The Giulia Veloce had some unusual parts not shared with the Normale of the same series. The engine had forged rods that were balanced, the pistons were cast and balanced as well. The sump, which had a capacity of 6.8 quarts, came in three peices on disassembly. The main body of the sump was solid, except for the hole in the front and in the middle. It was here that the oil returned to the newer nine tooth pump, giving a higher volume and pressure. If the oil went in the middle it went into a channeled passage that allowed the oil to cool before returing to the pump pickup. This passage was formed by the bottom plate. When the oil collected in the middle sump, it was congregated around the hold in the middle which was 2.5 cm in diameter. Here was a box that had 4 gates that swung inward only. This box prevented an oil starvation situation when the car was under heavy acceleration and decelleration or hard cornering by allowing one of the gates to open and the opposite ones to close, thus trapping the oil.
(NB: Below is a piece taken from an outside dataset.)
Simulation summary

Ru [P63/mmc], N migration by the interstitial mechanism; RPBE on rescaled r²SCAN geometries (remark: the same calculation in r2SCAN missed its lab check on diffusivities); migration barrier for diffusion along [001] (without zero-point energy): 0.90 eV; migration barrier for diffusion along [001] (with zero-point energy from r2SCAN): 0.90 eV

Searching for surviving members of the Veloce production for both Giulia and Giulietta series has turned up about 75 cars for each series. It is believed by some that there are only 150 cars left in each series! the Normal version is existent in higher numbers because of the higher number of cars produced compared to the Veloce version. However, if you consider the number of cars that were shipped over to this country in the ensuing years after introduction, you would find that there are still many cars in existence despite those destroyed because of rust or accidents.

Many of the east coast cars have been scrapped for various reasons, but many are still available for parts and running gear. Many of the Veloces went out into racing as the viability showed itself from the moment the car left the showroom. Racing has, therefore taken its toll as well as rust. The car is still competitive in SCCA racing because of its classification. In 1977, a Giulietta of years past beat out the current factory production sponsored British cars in the same class. Some say a good Giulietta could be a Corvette in a competitive slalom course.

The Giulietta name hasn't just faded away with time. It was renamed the Junior, to designate the smaller powered car. It still lives on in this name today. The Giulia 1600 (101) lasted 3 years in production, 1963-1965. The spider was discontinued in 1965 and replaced with the 105 chassis counter-part called the Duetto for "twin". Thus ended an era of body styles that stretched from 1955 to 1965 with four models of spiders. The Giulietta name has recently resurfaced with a wind tunnel designed body and an Alfetta suspension.

What do you have with a Veloce? You have a convertible car with reasonably low production figures and figuring what the ravages of time have done, you have a very good collectable as far as parts and mechanical availability. You can restore a Normale for a fair fee and have a car that is not only fun to drive, but is thrifty as well. If you want excitement, the Veloce is the one to have. The car is rare, hard to find and will bring a commanding price if in excellent condition.